§ Document section
______________________________

‘Belle de Jour’ Identified as Male London Novelist, Stewart Home, 42

Rather than being a 29-year-old lady of the night, ‘Belle de Jour’ is in fact the male writer Stewart Home, 42, known under his own name for the novels in which he interweaves lurid pornographic descriptions with high brow literary and cultural criticism [1] 

1) Stewart Who?

Theorist of multiple name use [2], radical cultural provocateur [3], ‘art terrorist’ [4], self confessed strategic ‘liar’ [5], veteran of numerous literary feuds [6], skilled self publicist, and above all an arch wind-up merchant [7], Home has previously written both under his own name and under the invented female moniker Karen Eliot [8]. Whereas his non-fiction concerns have remained in the world of culture theory, his fictional themes over the past 20 years have moved from political extremism to occultism to, in his most recent two novels, prostitution considered from the point of view of the female prostitute.

His referencing, often unmarked, of previous cultural works [9] — mainly avant-gardist but also popular — began at the start of his career in the early 1980s, and continues in his latest effort, supposedly the ‘authentic’ diaries of a prostitute writing under the name ‘Belle de Jour’. This was the working name of the prostitute protagonist of the 1968 film made by Spanish director Luis Buñuel, a leading Surrealist [10].

Few would deny Home’s skill at getting into character. His back-list includes works of skinhead, gay, and occult fiction. For a time, he has had cult followings among those who have taken his attitudes at face value in each of these areas. In actual fact, he has never been a skinhead, and he has never been either gay or an occultist — any more than he is a Jewish call-girl with traces of a Yorkshire accent. The Belle de Jour diaries are the latest, greatest success in a career that began more than 20 years ago.

______________________________

§ What to do
The first sentence of the "Stewart Who?" section of the Belle de Jour article lists labels for Stewart Home, ending with "arch wind-up merchant". List every label in that list.

______________________________

Computed values

Within mBEEF, Ag3InGa2Se6 [C2/m] is found to have a D(E) averaged from about 0.4 eV below to about 0.4 eV above E_F of 0.287 states/eV per atom.

AlBaCaO6Ru [F-43m, no. 216] was studied in HSE06 hybrid DFT (remark: not the ground state), where its maximum site-projected spin moment equals 1.768 μB.

Within EV93, AlC3Cr2Ta2 [P63/mmc, no. 194] is found to have a magnetic moment per atom of 0.32 μB/atom.

As2Li3Y [P-3m1, no. 164] was studied in GGA-PBEsol, where its C44 equals 50.25 GPa, its VRH Poisson's ratio equals 0.171, its longitudinal sound speed in the polycrystalline material equals 5.400 km s⁻¹, its aggregate shear-wave velocity V_S equals 3.403 km s⁻¹ and its θ_D^el equals 433.9 K.

AgO8P2Rh [C2/m, no. 12] was studied in PBEsol+SOC, where its D(E) averaged from about 0.4 eV below to about 0.4 eV above E_F equals 0.510 states/eV per atom, its maximum site-projected spin moment equals 0.105 μB and its magnitude of the largest atomic orbital magnetic moment equals 0.035 μB.

Within r2SCAN meta-GGA, BiMgN4SbZn [Pc, no. 7] (biaxially strained by -1% in the (001) plane) is found to have a unit-cell parameter a of 5.516 Å, a b-axis length of 5.780 Å, a unit-cell edge length c of 9.232 Å, a mass per unit volume of 6.697 g/cm³, an avg. NN distance r_NN of 2.052 Å and a minimum first-shell coordination distance d_min of Sb of 1.979 Å.

Within GGA-PBEsol, Cu4InMn [F-43m, no. 216] (tetrahedral spin order) (remark: doubtful) is found to have a relative total energy (ferromagnetic start = 0) of 65.41 meV per Mn atom.

Within PET-OMat-S (machine-learned potential), Ge3Pt2 [P63/mmc, no. 194] is found to have a C11 of 155.5 GPa, a C12 of 102.6 GPa, a C13 of 85.19 GPa, a C33 of 220.9 GPa and a C44 of -19.37 GPa.

GaAl4Sb5 [I-4m2] was studied in MACE-MPA-0 (machine-learned potential), where its enthalpy of formation equals -0.17 eV per atom.

PtTe2 [Pa-3, no. 205] was studied in PET-MAD-S 1.6 (machine-learned potential), where its V/N equals 24.9 Å3/atom. Measurements on PtTe2 (P-3m1) find a volume of 24.43 Å³/atom (diffraction).

Within BLYP, Ag2BaSe4Sn [P-42c, no. 112] (remark: doubtful: it includes the strain energy of another functional's geometry) is found to have an enthalpy of formation of -0.64 eV per atom.

Within SCAN, TlI-type SSn (+1.6% [010] uniaxial strain, lateral dimensions fixed) is found to have a threshold energy for strong absorption (10 per micrometer) of 1.491 eV, a spectral reflectance at 589 nm of 49.46 %, a real part of the complex refractive index at 589 nm of 5.136, a k (589 nm) of 1.732, a real part of the complex refractive index at 193 nm of 1.254 and a k (193 nm) of 2.097. Experimentally, unstrained SSn (orthorhombic) has a refractive index of 3.6 (single crystal, infrared, extrapolated to zero wavelength, excluding lattice and free-carrier parts, infrared reflection).

As2CoW [P63/mmc, no. 194] was studied in HSE12s, where its D(E) averaged from about 0.2 eV below to about 0.2 eV above E_F equals 0.405 states/eV per atom, its G_VRH equals 109.7 GPa, its polycrystalline Young's modulus (Hill) equals 275.3 GPa, its C11 equals 302.5 GPa, its C12 equals 118.2 GPa and its C13 equals 142.4 GPa.

Within PET-OMat-S (machine-learned potential), GeMgPb2Te4 [Cmmm, no. 65] is found to have a G_VRH of 21.57 GPa, a polycrystalline Young's modulus (Hill) of 55.25 GPa, a VRH Poisson's ratio of 0.281, a longitudinal sound speed in the polycrystalline material of 3.252 km s⁻¹, an aggregate shear-wave velocity V_S of 1.795 km s⁻¹ and a θ_D^el of 188.2 K.

Within N12, BaCu2S4Ti [I222, no. 23] (at 4.5 gigapascals) is found to have a theoretical band-gap energy of 0.43 eV.

In5LaLi [P4/mmm, no. 123] was studied in HSE06 hybrid DFT (remark: without LO-TO splitting), where its highest optical phonon frequency at Γ equals 348 cm^-1.

ordered In0.6Al0.4As0.4Sb0.6 [R3m, no. 160] was studied in r2SCAN meta-GGA, where its enthalpy of formation equals -0.27 eV per atom.

Al3Fe2Pt [P4/mmm, no. 123] (+2% uniaxial strain parallel to [100]) was studied in r2SCAN meta-GGA, where its unit-cell edge length c equals 8.677 Å, its mass per unit volume equals 8.677 g/cm³, its avg. NN distance r_NN equals 2.482 Å, its minimum first-shell coordination distance d_min of Al equals 2.438 Å and its largest Al–ligand distance in the first coordination shell equals 2.971 Å.

Within GGA-PBEsol, AlGaInSb3 [Cm, no. 8] (-1.5% uniaxial strain parallel to [001]) is found to have a V/N of 30.5 Å3/atom.

Co3Pt2Rh [Pmm2, no. 25] was studied in MACE-MPA-0 (machine-learned potential), where its G_VRH equals 97.00 GPa, its polycrystalline Young's modulus (Hill) equals 255.7 GPa, its VRH Poisson's ratio equals 0.318, its longitudinal sound speed in the polycrystalline material equals 5.121 km s⁻¹, its aggregate shear-wave velocity V_S equals 2.645 km s⁻¹ and its θ_D^el equals 371.4 K.

KO6PbZr2 [C2/c, no. 15] was studied in MACE-MPA-0 (machine-learned potential), where its wavenumber of the lowest-lying optical phonon at the Brillouin zone centre (negative if imaginary) equals -152.3 cm^-1.

Within HSE06+D3(BJ), NiS2 [P63mc, no. 186] (-2.4% uniaxial strain parallel to [11-20]) is found to have a D(E) averaged from about 0.2 eV below to about 0.2 eV above E_F of 0.188 states/eV per atom.

CoK2Te2 [Ibam, no. 72] (FM spin arrangement) was studied in HSE06 hybrid DFT, where its maximum site-projected spin moment equals 2.334 μB.

β-Ge2Mo (under biaxial strain of +2.4% in the (100) plane, other dimensions fixed) was studied in HSE06 hybrid DFT, where its D(E) averaged from about 0.2 eV below to about 0.2 eV above E_F equals 0.094 states/eV per atom.

Se2W [P-6m2, no. 187] (at 1.5 gigapascals) was studied in rev-vdW-DF2, where its V/N equals 20.5 Å3/atom. In the lab, Se2W (P63/mmc) at ambient pressure shows a volume of 20.15 Å³/atom (diffraction).

Within PET-MAD-S 1.6 (machine-learned potential), Ga2N3P3Sc4 [P3m1, no. 156] is found to have a V/N of 18.0 Å3/atom.

Within r2SCAN+D3(BJ)-ATM, C10H10Cl4N2Zn [P21/c, no. 14] (remark: doubtful) is found to have a directionally averaged hole effective mass (harmonic mean) of 4.404 m_0.

CaLi4P2 [R-3m, no. 166] was studied in DD-RSH-CAM, where its theoretical band-gap energy equals 1.85 eV.

BaTi2SnO6 [P4/mmm] was studied in r2SCAN meta-GGA, where its median of the energy distribution of optical transitions equals 5.597 eV.

Within HSE12s, FeTi5 [Cmmm, no. 65] is found to have a V/N of 15.6 Å3/atom.

Within PET-OMAD-S+D3(BJ) (machine-learned potential), Na2O [Fd-3m, no. 227] (biaxially strained by +1% in the (111) plane) is found to have a V/N of 40.4 Å3/atom. In experiments on unstrained Na2O (Fm-3m), the volume is 14.25 Å³/atom (diffraction).

Sr2CuO2Cl2 [I4/mmm] (+3% uniaxial strain along [110], other dimensions held) was studied in SCAN+rVV10, where its D(E) averaged from about 0.2 eV below to about 0.2 eV above E_F equals 0.128 states/eV per atom.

______________________________

§ Written reply
- theorist of multiple name use
- radical cultural provocateur
- "art terrorist"
- self confessed strategic "liar"
- veteran of numerous literary feuds
- skilled self publicist
- arch wind-up merchant